Exercise brief:
Across the whole listing, filter for the string "transverse" and copy every line that has it.

Supplied records:

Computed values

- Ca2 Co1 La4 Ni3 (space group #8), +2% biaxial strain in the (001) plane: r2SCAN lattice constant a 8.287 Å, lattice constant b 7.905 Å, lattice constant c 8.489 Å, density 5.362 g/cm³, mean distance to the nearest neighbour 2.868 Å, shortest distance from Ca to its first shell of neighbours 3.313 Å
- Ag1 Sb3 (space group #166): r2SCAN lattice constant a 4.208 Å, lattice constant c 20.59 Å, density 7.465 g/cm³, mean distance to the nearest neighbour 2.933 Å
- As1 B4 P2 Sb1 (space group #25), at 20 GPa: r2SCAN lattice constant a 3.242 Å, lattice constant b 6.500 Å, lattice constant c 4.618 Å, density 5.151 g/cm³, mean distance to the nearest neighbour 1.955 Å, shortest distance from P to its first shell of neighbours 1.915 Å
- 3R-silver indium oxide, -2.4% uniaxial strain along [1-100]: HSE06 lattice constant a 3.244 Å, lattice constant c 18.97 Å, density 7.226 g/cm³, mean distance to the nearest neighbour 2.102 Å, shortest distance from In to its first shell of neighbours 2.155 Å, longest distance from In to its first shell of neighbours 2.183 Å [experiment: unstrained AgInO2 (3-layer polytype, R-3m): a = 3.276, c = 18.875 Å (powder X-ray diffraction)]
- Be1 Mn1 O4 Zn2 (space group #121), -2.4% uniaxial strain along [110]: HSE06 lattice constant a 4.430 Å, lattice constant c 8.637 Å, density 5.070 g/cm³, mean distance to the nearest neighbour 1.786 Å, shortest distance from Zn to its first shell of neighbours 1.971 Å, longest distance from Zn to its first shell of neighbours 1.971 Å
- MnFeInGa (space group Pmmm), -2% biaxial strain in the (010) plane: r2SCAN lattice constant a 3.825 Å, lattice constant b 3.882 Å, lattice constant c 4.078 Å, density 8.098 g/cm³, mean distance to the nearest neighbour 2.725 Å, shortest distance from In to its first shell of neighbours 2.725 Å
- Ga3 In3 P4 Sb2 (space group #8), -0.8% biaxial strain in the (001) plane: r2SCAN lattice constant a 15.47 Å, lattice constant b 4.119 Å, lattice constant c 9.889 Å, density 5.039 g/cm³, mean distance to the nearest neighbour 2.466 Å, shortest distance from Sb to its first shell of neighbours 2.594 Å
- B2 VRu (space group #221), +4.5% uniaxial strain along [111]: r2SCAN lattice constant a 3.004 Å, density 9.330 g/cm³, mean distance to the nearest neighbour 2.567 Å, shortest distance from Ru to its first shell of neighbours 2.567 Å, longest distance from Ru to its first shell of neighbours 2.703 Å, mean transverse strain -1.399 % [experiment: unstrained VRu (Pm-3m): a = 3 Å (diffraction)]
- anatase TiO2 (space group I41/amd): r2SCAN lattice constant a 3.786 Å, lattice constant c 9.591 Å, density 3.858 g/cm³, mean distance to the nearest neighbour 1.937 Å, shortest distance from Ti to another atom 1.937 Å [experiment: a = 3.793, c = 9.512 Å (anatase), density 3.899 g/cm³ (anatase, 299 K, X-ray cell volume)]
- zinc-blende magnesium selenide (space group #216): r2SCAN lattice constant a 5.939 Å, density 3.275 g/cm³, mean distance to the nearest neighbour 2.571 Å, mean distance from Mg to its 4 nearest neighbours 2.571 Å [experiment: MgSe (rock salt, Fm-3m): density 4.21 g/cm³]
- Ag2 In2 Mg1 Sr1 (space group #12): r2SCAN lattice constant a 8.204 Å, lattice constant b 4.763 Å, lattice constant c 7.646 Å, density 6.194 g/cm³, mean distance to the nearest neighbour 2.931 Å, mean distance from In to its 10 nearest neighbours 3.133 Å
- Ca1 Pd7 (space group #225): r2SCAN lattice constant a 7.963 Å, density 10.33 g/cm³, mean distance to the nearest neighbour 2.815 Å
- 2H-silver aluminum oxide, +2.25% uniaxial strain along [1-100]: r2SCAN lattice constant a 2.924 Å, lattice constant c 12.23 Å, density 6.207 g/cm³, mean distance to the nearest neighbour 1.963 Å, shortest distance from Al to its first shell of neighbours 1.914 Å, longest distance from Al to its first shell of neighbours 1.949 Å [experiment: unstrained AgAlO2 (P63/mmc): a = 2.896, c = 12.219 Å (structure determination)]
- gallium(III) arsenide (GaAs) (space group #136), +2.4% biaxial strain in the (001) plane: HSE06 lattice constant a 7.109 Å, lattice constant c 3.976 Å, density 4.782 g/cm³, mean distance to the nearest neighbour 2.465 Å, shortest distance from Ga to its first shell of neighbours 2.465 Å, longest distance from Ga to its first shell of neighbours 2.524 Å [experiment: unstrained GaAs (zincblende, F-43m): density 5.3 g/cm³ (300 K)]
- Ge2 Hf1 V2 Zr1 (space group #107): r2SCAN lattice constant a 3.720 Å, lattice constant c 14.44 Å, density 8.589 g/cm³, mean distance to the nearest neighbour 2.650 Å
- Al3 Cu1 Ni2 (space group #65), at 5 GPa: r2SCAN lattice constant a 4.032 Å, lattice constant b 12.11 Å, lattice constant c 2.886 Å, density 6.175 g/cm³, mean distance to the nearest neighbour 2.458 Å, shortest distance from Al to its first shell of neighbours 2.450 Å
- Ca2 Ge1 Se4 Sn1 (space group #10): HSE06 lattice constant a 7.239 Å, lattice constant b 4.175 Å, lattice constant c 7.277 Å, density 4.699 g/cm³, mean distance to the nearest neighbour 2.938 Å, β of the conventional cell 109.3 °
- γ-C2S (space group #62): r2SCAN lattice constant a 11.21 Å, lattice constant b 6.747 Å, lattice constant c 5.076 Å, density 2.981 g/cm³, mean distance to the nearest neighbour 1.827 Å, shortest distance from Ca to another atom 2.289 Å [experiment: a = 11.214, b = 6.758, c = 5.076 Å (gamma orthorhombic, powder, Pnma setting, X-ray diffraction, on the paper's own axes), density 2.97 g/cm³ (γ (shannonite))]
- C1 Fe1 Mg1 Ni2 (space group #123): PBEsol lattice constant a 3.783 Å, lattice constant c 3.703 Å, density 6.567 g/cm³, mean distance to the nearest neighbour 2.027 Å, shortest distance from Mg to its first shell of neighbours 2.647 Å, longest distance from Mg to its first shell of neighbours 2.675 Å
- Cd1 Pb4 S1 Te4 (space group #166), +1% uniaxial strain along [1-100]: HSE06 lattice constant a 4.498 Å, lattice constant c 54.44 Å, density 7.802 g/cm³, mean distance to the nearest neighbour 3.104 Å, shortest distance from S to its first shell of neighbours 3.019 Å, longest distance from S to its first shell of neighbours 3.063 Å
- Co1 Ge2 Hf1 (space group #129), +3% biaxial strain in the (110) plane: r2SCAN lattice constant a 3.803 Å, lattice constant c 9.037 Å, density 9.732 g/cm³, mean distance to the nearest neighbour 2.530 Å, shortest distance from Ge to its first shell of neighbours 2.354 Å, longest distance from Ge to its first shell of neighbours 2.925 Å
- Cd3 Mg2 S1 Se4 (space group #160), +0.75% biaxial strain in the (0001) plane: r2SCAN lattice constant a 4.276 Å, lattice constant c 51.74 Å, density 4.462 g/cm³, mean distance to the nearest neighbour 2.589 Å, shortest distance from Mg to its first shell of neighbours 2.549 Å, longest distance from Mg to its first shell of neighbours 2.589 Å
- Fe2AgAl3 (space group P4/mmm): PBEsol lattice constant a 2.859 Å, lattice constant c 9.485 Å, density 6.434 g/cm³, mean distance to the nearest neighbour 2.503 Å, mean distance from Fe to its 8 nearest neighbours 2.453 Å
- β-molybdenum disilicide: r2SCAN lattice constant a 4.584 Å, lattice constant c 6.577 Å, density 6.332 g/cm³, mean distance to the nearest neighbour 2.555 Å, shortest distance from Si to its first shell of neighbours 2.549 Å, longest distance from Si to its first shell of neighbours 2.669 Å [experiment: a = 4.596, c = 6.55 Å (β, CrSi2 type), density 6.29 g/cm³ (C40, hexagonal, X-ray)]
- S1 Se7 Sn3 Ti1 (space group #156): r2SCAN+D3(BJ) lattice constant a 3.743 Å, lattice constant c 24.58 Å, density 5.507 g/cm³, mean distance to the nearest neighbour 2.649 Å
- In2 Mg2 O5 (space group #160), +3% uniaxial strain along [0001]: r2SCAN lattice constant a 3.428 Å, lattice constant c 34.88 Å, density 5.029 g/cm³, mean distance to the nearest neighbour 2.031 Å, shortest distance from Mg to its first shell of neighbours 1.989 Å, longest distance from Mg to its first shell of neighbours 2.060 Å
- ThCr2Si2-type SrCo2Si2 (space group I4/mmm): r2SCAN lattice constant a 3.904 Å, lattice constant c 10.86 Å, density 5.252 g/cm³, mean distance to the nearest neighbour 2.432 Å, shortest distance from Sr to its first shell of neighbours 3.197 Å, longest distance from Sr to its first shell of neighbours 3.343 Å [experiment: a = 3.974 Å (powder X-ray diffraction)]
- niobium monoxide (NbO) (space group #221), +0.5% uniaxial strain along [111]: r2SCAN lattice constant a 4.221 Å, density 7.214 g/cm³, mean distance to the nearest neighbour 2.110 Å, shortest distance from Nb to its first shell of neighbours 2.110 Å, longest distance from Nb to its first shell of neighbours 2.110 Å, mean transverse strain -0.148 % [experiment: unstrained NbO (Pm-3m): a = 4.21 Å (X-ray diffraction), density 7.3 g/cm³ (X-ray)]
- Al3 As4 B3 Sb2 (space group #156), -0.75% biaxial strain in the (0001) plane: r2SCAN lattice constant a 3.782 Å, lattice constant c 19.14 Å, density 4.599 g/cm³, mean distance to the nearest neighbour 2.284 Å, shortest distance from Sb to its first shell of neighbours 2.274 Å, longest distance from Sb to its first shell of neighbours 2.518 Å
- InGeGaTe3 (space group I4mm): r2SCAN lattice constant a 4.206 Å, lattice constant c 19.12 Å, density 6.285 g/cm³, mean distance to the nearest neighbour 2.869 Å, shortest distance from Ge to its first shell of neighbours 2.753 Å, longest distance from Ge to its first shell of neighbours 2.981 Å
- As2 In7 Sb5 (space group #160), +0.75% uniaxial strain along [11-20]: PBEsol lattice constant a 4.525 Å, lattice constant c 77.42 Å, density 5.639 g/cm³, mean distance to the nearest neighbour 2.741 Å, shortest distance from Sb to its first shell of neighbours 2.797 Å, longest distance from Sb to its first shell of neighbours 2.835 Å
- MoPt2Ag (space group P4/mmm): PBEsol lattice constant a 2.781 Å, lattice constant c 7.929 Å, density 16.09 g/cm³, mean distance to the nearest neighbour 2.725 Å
---
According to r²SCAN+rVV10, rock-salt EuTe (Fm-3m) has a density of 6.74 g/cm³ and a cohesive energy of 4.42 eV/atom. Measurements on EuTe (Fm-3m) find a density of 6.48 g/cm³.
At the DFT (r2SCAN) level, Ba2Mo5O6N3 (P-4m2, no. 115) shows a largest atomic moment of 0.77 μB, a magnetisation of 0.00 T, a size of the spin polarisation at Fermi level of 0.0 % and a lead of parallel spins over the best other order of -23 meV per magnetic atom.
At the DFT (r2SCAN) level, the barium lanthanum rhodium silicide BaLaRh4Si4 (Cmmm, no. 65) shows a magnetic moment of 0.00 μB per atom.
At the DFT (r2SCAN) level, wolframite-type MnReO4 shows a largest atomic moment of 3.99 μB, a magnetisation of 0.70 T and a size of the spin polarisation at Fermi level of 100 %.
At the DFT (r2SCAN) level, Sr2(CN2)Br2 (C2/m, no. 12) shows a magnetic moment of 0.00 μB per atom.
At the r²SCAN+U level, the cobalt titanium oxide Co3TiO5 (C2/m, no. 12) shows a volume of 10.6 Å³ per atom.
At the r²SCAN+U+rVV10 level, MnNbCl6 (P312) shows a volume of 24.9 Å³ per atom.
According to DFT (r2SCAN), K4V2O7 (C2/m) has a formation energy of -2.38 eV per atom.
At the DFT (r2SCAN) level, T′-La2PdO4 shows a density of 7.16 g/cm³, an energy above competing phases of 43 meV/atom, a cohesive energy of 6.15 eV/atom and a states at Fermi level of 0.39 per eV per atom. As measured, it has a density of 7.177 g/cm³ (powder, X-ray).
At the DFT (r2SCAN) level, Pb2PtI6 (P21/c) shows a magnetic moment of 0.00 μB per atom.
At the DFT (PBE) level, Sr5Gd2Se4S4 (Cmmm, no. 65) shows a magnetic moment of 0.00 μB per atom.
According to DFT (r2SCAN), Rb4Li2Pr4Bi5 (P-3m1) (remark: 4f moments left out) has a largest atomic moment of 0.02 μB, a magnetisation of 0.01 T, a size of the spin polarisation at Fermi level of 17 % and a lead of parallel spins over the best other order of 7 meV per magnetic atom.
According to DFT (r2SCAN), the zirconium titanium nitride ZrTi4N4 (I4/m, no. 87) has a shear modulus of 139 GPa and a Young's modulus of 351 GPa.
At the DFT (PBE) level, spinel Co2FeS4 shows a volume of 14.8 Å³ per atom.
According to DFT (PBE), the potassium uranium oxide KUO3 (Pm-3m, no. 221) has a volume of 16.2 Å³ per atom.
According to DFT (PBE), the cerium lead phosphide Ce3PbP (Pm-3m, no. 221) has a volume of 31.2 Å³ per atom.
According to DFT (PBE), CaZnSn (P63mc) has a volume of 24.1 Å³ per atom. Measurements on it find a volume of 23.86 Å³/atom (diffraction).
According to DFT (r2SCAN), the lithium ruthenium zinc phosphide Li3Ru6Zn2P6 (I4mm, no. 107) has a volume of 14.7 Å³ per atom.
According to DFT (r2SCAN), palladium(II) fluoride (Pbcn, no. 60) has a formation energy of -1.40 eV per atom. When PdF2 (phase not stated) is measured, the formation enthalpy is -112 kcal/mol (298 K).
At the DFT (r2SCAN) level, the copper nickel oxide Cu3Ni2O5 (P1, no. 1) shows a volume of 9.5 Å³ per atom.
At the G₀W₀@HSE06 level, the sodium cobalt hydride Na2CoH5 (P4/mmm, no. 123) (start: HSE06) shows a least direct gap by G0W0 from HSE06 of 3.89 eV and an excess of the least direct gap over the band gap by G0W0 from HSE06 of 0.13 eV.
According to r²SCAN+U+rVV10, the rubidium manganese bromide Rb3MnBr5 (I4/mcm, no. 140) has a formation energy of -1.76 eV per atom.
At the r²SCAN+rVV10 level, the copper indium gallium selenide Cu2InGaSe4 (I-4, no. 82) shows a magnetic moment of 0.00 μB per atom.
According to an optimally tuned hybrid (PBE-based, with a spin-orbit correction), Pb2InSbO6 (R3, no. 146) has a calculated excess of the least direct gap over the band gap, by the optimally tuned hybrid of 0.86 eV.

Result of this task:
- B2 VRu (space group #221), +4.5% uniaxial strain along [111]: r2SCAN lattice constant a 3.004 Å, density 9.330 g/cm³, mean distance to the nearest neighbour 2.567 Å, shortest distance from Ru to its first shell of neighbours 2.567 Å, longest distance from Ru to its first shell of neighbours 2.703 Å, mean transverse strain -1.399 % [experiment: unstrained VRu (Pm-3m): a = 3 Å (diffraction)]
- niobium monoxide (NbO) (space group #221), +0.5% uniaxial strain along [111]: r2SCAN lattice constant a 4.221 Å, density 7.214 g/cm³, mean distance to the nearest neighbour 2.110 Å, shortest distance from Nb to its first shell of neighbours 2.110 Å, longest distance from Nb to its first shell of neighbours 2.110 Å, mean transverse strain -0.148 % [experiment: unstrained NbO (Pm-3m): a = 4.21 Å (X-ray diffraction), density 7.3 g/cm³ (X-ray)]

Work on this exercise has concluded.